By Paul Carrier
In the span of 24 hours, the lives of several New Yorkers from diverse backgrounds are forever changed in Pete Hamill’s latest novel, as the high-profile murders of a socialite and her secretary, and the death of a newspaper, alter the face of America's greatest metropolis.
Tabloid City features a varied cast of characters, and Hamill, a veteran journalist and author of some 20 books, sends them careening through New York. His high-octane prose leaves the reader too caught up in the story to put the book down for long, if at all.
In spare, emotionally charged chapters, each focusing on a specific time, locale and person, Hamill introduces us to Sam Briscoe, the 71-year-old editor of the last afternoon newspaper in New York; disabled Iraq veteran Josh Thompson, who’s out for revenge; and home-grown Muslim extremist Malik Shahid, aka Malik Watson.

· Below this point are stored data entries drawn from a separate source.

| formula | space group | functional | remark | E_form [eV per atom] |
|---|---|---|---|---|
| Sn3Ni7 | C2/m | HSE06 | doubtful: it includes the strain energy of another functional's geometry | -0.15 |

DFT results

formula & symmetry & system & functional & remark & magnetic moment [Bohr magnetons per atom] & experiment \\
\hline
Ni8N & Fm-3m & opposite spins on successive (001) layers & DFT (PBEsol) & - & 0.25 & - \\
CoRbSe2 & C2/c & - & HSE06 hybrid DFT & - & 0.08 & - \\
NiTeMoO6 & P2_12_12 & - & TASK & not the ground state & 0.22 & - \\
NbTaV2O8 & Cmm2 & magnetic ordering: ferromagnetic & r2SCAN meta-GGA & - & 0.33 & - \\
RbPrSe2 & R-3m & +0.8% biaxial strain in the (10-10) plane & PBEsol+SOC & - & 0.49 & - \\
Ir4Fe11Mn & Pm-3m & -1.6% isotropic strain within the (001) plane & DFT (PBEsol) & - & 2.06 & - \\
FeRbO6I & P312 & under an applied pressure of 20 GPa & HLE17 & - & 0.22 & - \\
CrAs2S4 & P-1 & - & DFT (PBEsol) & - & 0.00 & - \\
V2Sn3Te10 & C2/m & - & HSE06+D3(BJ) & - & 0.23 & - \\
Ga5NiU & P4/mmm & - & HSE06 hybrid DFT & not the ground state & 0.29 & - \\
CoGaF6 & R-3 & - & r2SCAN meta-GGA & - & 0.50 & - \\
Pd2MnSb & Fm-3m & lattice fixed to that of MnNi2Sb & DFT-LDA & - & 0.92 & unstrained Pd2MnSb (phase not stated): saturation moment per atom 1.1 μB \\
SnVW2S8 & Imm2 & - & HSE12s & - & 0.12 & - \\
Ti2Co3Al & P4/mmm & -2.25% biaxial strain in the (001) plane & DFT-LDA & doubtful & 0.00 & - \\
C18H19Cl2FeN6O3S2 & Cc & - & rVV10 & doubtful: the run may have ended in a false, metastable or unconverged electronic or spin state & 0.10 & - \\
CoTiGe & P-62m & under an applied pressure of 2.5 GPa & MS1 & - & 0.33 & - \\
Pt2VHfSe8 & P2/m & opposite spins on successive (100) layers & HSE06+D3(BJ) & - & 0.00 & - \\
Hf2Zr2CrN5 & Immm & spins alternating (001) planes & HISS & - & 0.00 & - \\
PuTl3 & Pm-3m & +4.5% biaxial strain in the (111) plane, other dimensions held & DFT-LDA & - & 0.00 & - \\
CoTi2 & I4/mmm & +2.4% strain applied along the [110] axis & HSE06 hybrid DFT & - & 0.15 & - \\
Ti2CoAu & P4/mmm & - & v2-sregTM & - & 0.33 & - \\
Rh2USi2 & I4/mmm & +3.6% isotropic strain within the (110) plane & optB86b-vdW & - & 0.00 & - \\
NpTe & Fm-3m & - & r2SCAN meta-GGA & - & 2.29 & - \\
Co2Ag2Ir3 & Cm & -0.8% biaxial strain in the (001) plane & DFT (PBEsol) & - & 0.56 & - \\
| Crystal | Symmetry | System | Method | Remark | Result |
|---|---|---|---|---|---|
| tin tungsten oxide SnW2O8 | C2/c | - | r2SCAN+U | - | magnetization M 0.00 μ_B/atom |
| ThIrSb3 | Pbcm | (102) surface | r²SCAN | - | surface energy per unit area 0.86 J m-2 |
| CsRbMgGeTe4 | I222 | - | r2SCAN+rVV10 | - | calculated band gap 1.07 eV |
| Pb3BiNiNb3O13 | Cc | - | r²SCAN | - | magnetization M 0.00 μ_B/atom |
| YCuZn4 intermetallic | P-6m2 | (21-30) facet | PBEsol | - | surface energy per unit area 1.48 J m-2 |
| magnesium cobalt chromium oxide MgCoCrO4 | Imma | - | r2SCAN+U | - | shear modulus of elasticity 79 GPa; Young's modulus of elasticity 208 GPa |
| barium bismuth selenide BaBiSe3 | P2_12_12_1 | (010) facet | r²SCAN | - | surface energy per unit area 0.43 J m-2 |
| palladium lead antimonide Pd3Pb2Sb | P6_3/mmc | - | PBEsol | - | density ρ 11.29 g/cm3; formation energy ΔE_cp relative to the most competing phases 22 meV/atom; total density of states (TDOS) at E_F 0.58 per eV per atom |
| barium thorium telluride Ba2ThTe4 | Pbam | (110) facet | r2SCAN+rVV10 | - | surface energy per unit area 0.51 J m-2 |
| CrVO2(OH)2 | Pmn2_1 | - | r2SCAN+rVV10 | - | ΔE_f -2.04 eV atom⁻¹ |
| TlBiO2 | P2/c | - | r²SCAN | - | mean atomic volume 21.4 Å³/atom |
| La2Be2SiO7 | P-42_1m | - | r2SCAN, at 300 K with vibrations | - | phonon-corrected volume V at 300 K from the r2SCAN meta-GGA 11.93 Å³/atom |
| indium sulfide In4S3 | Pnnm | temperature: 600, bands: hse06, carriers: holes, doping: 19 | r2SCAN's bands fitted to HSE06's (with spin-orbit coupling) | - | E_g of the adopted band structure in HSE06 with spin-orbit interaction 1.13 eV |
| Mg3W3Si4O10S6F2 | P1 | - | r2SCAN+rVV10 | - | mean atomic volume 13.9 Å³/atom |
| TiGeO4 | I-4m2 | temperature: 300, grain: 20 | Boltzmann equation in PET-MAD, on a structure that the potential relaxed and DFT didn't | - | average lattice thermal conductivity at 300 K for a grain size of 20 nm (BTE, machine-learning potential) 7.47 W m⁻¹ K⁻¹ |
| half-Heusler titanium cobalt antimonide | - | - | G0W0 with spin-orbit coupling | - | calculated band gap 1.31 eV |
| TaWO3F3 | R3m | - | r2SCAN, from the Fermi surface | - | mean plasma frequency 2.61 eV |
| strontium titanium tin oxide Sr5Ti8Sn3O24 | Pmm2 | - | r2SCAN, at 0 K, by one route | - | P_sp 112.9 μC/cm² |
| lithium thorium arsenide Li2ThAs2 | P-3m1 | - | r²SCAN | - | magnetization M 0.00 μ_B/atom |
| sodium cadmium indium sulfide NaCd2InS4 | I-42m | - | r²SCAN | - | mean atomic volume 26.0 Å³/atom |
| strontium magnesium zinc nitride SrMgZnN2 | P3m1 | - | r²SCAN | without LO-TO splitting | maximum zone-center phonon frequency (no LO-TO splitting) 489 cm^-1 |
| ThAsH | P-6m2 | temperature: 300, mass of: As, mass: 30.0 | Boltzmann equation in r2SCAN, with As's mass set to 30 | - | average lattice thermal conductivity at 300 K (BTE, r2SCAN) with the atomic mass of one element changed 33.39 W m⁻¹ K⁻¹; maximum directional κ_L at 300 K from the r2SCAN phonon Boltzmann transport equation with one element's mass modified 35.17 W m⁻¹ K⁻¹; r2SCAN BTE phonon thermal conductivity κ_ph in the direction of poorest heat conduction at 300 K, with one element assigned a different mass 29.82 W m⁻¹ K⁻¹; ratio of κ_ph along the most conductive direction to that along the least conductive at 300 K with one element assigned a different mass (Boltzmann transport, r²SCAN meta-GGA) 1.18; direction-averaged κ_L at 300 K without isotope scattering (r2SCAN phonon BTE, modified atomic mass for one element) 33.42 W m⁻¹ K⁻¹; r²SCAN BTE mode-averaged phonon linewidth normalized by frequency at 300 K with mass substitution on one element 0.47 % |
| Zr4CoNi | I422 | - | PBEsol | - | K_0 131 GPa |
| rubidium gallium germanide Rb4Ga4Ge19 | P-43n | (221) facet | r²SCAN | may be polar | surface energy per unit area 0.88 J m-2 |
| KTi6Bi2 | P4/mmm | start: r²SCAN | G0W0 from r2SCAN | - | τ_e at 2 eV (G₀W₀) 2.9 fs; inelastic mean free path of electrons at 2 eV from one-shot GW 0.6 nm; inelastic lifetime τ of 2 eV holes in the G0W0 approximation 2.1 fs; inelastic mean free path (IMFP) of 2 eV holes from G₀W₀ 0.5 nm; inelastic mean free path of electrons at 5 eV from one-shot GW 0.5 nm |
| TaO(AsO4) | Cc | - | r²SCAN | - | K_0 68 GPa |
| Mg3HgAs16 | C2 | temperature: 300, bands: hse06, carriers: holes, doping: 19 | AMSET without the carriers' screening of phonons (r2SCAN's bands fitted to HSE06's, with spin-orbit coupling) | - | AMSET-calculated hole mobility μ_h at 300 K 42 cm²/(V s); hole drift mobility along the second-best axis at T = 300 K from AMSET 6 cm²/(V s); POP share of the total hole scattering rate at 300 K (pure crystal) 85 %; hole POP scattering rate at 300 K (undoped crystal) 66.9 per ps; hole mobility at p = 10¹⁹ cm⁻³ and 300 K (AMSET) 35 cm²/(V s); AMSET-predicted p-type electrical conductivity at a carrier density of 10¹⁹ cm⁻³ and T = 300 K 57 S/cm |
| Sc3SiSe2 | P-3m1 | - | r²SCAN | - | magnetization M 0.00 μ_B/atom |
| cesium nickel cobalt oxide CsNi2CoO6 | P-31m | temperature: 300 | r2SCAN+U | - | r2SCAN+U Boltzmann-transport lattice thermal conductivity κ_l along the highest-κ direction at 300 K 68.31 W m⁻¹ K⁻¹; average κ_L at 300 K without isotope scattering (r2SCAN+U, phonon BTE) 51.66 W m⁻¹ K⁻¹; Γ_4ph/Γ_total of heat-carrying phonons at 300 K (r2SCAN+U, BTE) 7.9 %; r2SCAN+U BTE phonon MFP at 50% thermal conductivity accumulation at 300 K 61.2 nm; r2SCAN+U phonon thermal conductivity in the a direction at 300 K from Boltzmann transport theory 68.31 W m⁻¹ K⁻¹; κ_lat,b (300 K, BTE, r²SCAN+U) 68.31 W m⁻¹ K⁻¹ |
| Na4Ca(CN2)3 | Im-3m | - | r²SCAN | without LO-TO splitting | maximum zone-center phonon frequency (no LO-TO splitting) 2064 cm^-1 |
| LaMgZnNbN4 | P3_1 | - | r²SCAN | - | calculated Kane energy parameter of the lowest vertical band-to-band transition 0.04 eV |
| Pb3Sn intermetallic | P4/mmm | - | r2SCAN+rVV10 | - | mean atomic volume 29.5 Å³/atom |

Calculated properties

Compound, Space group, System, measured, Functional, Theoretical band gap [eV]
CuO, I41/a, on the lattice of AgO, -, LDA, 0.00
trigonal ordered RuSi₀.₅Ge₁.₅, P3m1, constrained to the Sn₂SiGe₃ lattice, -, HSEsol+SOC, 0.00
CuZn2WAs4, I-42m, -, -, vdW-DF2, 0.00
hexagonal FeGe, P6/mmm, -, "band gap 0 eV (hexagonal kagome (CoSn type), metallic, no gap)", TM, 0.00
orthorhombic Al₂STe₂, Imm2, -, -, HISS, 3.57
rhombohedral ordered In₀.₅Al₀.₅N, R3m, -, "In0.5Al0.5N (alloy, wurtzite, P63mc): optical gap 2.56 eV (film, sputtered on sapphire, degenerate n-type 10^20-10^21 cm-3, Burstein-Moss shifted)", r²SCAN, 1.25
tetragonal CsPbI₃, I4/mcm, -, -, LDA, 1.43
tetragonal ordered Ba₀.₅Ca₀.₅O, P4/mmm, -, -, SCAN+rVV10, 2.40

According to a photodiode's simulation (drift-diffusion, with HSE06's gap and AMSET on r2SCAN's bands), Se8S in C2, No. 5 (wavelength: 580, thickness: 500, diameter: 5, bias: 0, gap: HSE06, bands: semilocal) has a saturation current density J_sat of 5565.4 A/cm².
According to a photodiode's simulation (drift-diffusion, with HSE06's gap and AMSET on r2SCAN's bands), MgSnAsP in Cc, No. 9 has a saturation current density J_sat of 8864.5 A/cm² and a quantum efficiency at a wavelength of 470 nm of 100 %.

Q: What does BLYP give for VTiO4 [R-3m, rhombohedral]?
A: The density of states within about 0.2 eV of the Fermi level is 0.518 states/eV per atom, the spin polarisation near the Fermi level is 100 % and the largest spin moment on one atom is 1.033 μB.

The would-be terrorist is the son of New York cop Ali Watson and his wife Mary Lou, who works for Greenwich Village do-gooder Cynthia Harding. The plot picks up speed when Harding and Mary Lou Watson are stabbed to death in Harding’s home. Even after they are killed, the threat of more violence looms.
Initially, the myriad individual story lines seem largely unrelated, beyond the fact that Briscoe had been Harding’s lover and Ali Watson lost his wife in the double slaying. Other characters, such as Thompson and crooked financier Myles Compton, seem to be peripheral to the story. But lives intersect as Tabloid City draws to a close.
On another level, this is a tale about the many faces and countless facets of New York itself. So the fact that the city binds these characters together is just as important as who meets whom on this cold winter night. New York is the setting for their tragedies, dreams and triumphs, a city that embraces hope and despair, virtue and hatred, greed and compassion.
Hamill shows us the New York of today, but also the New York of a time long gone. The city is littered with ghosts that only old timers like Briscoe can see.
Recalling a walk through Manhattan after World War Two, for example, Briscoe remembers that he and his father “passed pawnshops and saloons, full of workers from the slaughterhouses down where the UN now stands. Some of the workers wore aprons covered with bloodstains, drying into darker colors, swatting at horseflies. In summer, the saloon doors were always open, for there was no air-conditioning then, and the joints all smelled of sour beer.”
Just as Hamill, a New Yorker, describes his city in loving detail, he also cherishes old-school, mainstream journalism. Hamill has worked as a columnist and editor at both the Daily News, and the Post, and his devotion to newspapers in general, and tabloids in particular, shines in Tabloid City.
The feel of a newsroom, the black humor of jaded reporters and editors, the contemptuous attitude toward upper management, the adrenaline rush from a good story and a looming deadline - all are on display here.
The publisher of The World, the fictional paper in Tabloid City, is referred to by his employees as “the FP” - the Fucking Publisher. Briscoe and a subordinate rack their brains to craft the perfect headline for the homicides, because “murder at a good address” always makes the front page. On another occasion, Briscoe recalls an old colleague telling him how important it is for journalists to verify assumptions before printing them, because "if you want it to be true, it probably isn’t.”
Hamill tells a hell of a yarn, and he does it with panache and gusto, making compelling characters of a great city, a doomed newspaper, and the people who walk New York's sometimes glittering, but often dark, streets. Tabloid City builds to a riveting finish whose high drama would make for a great newspaper story . . . especially in a tabloid.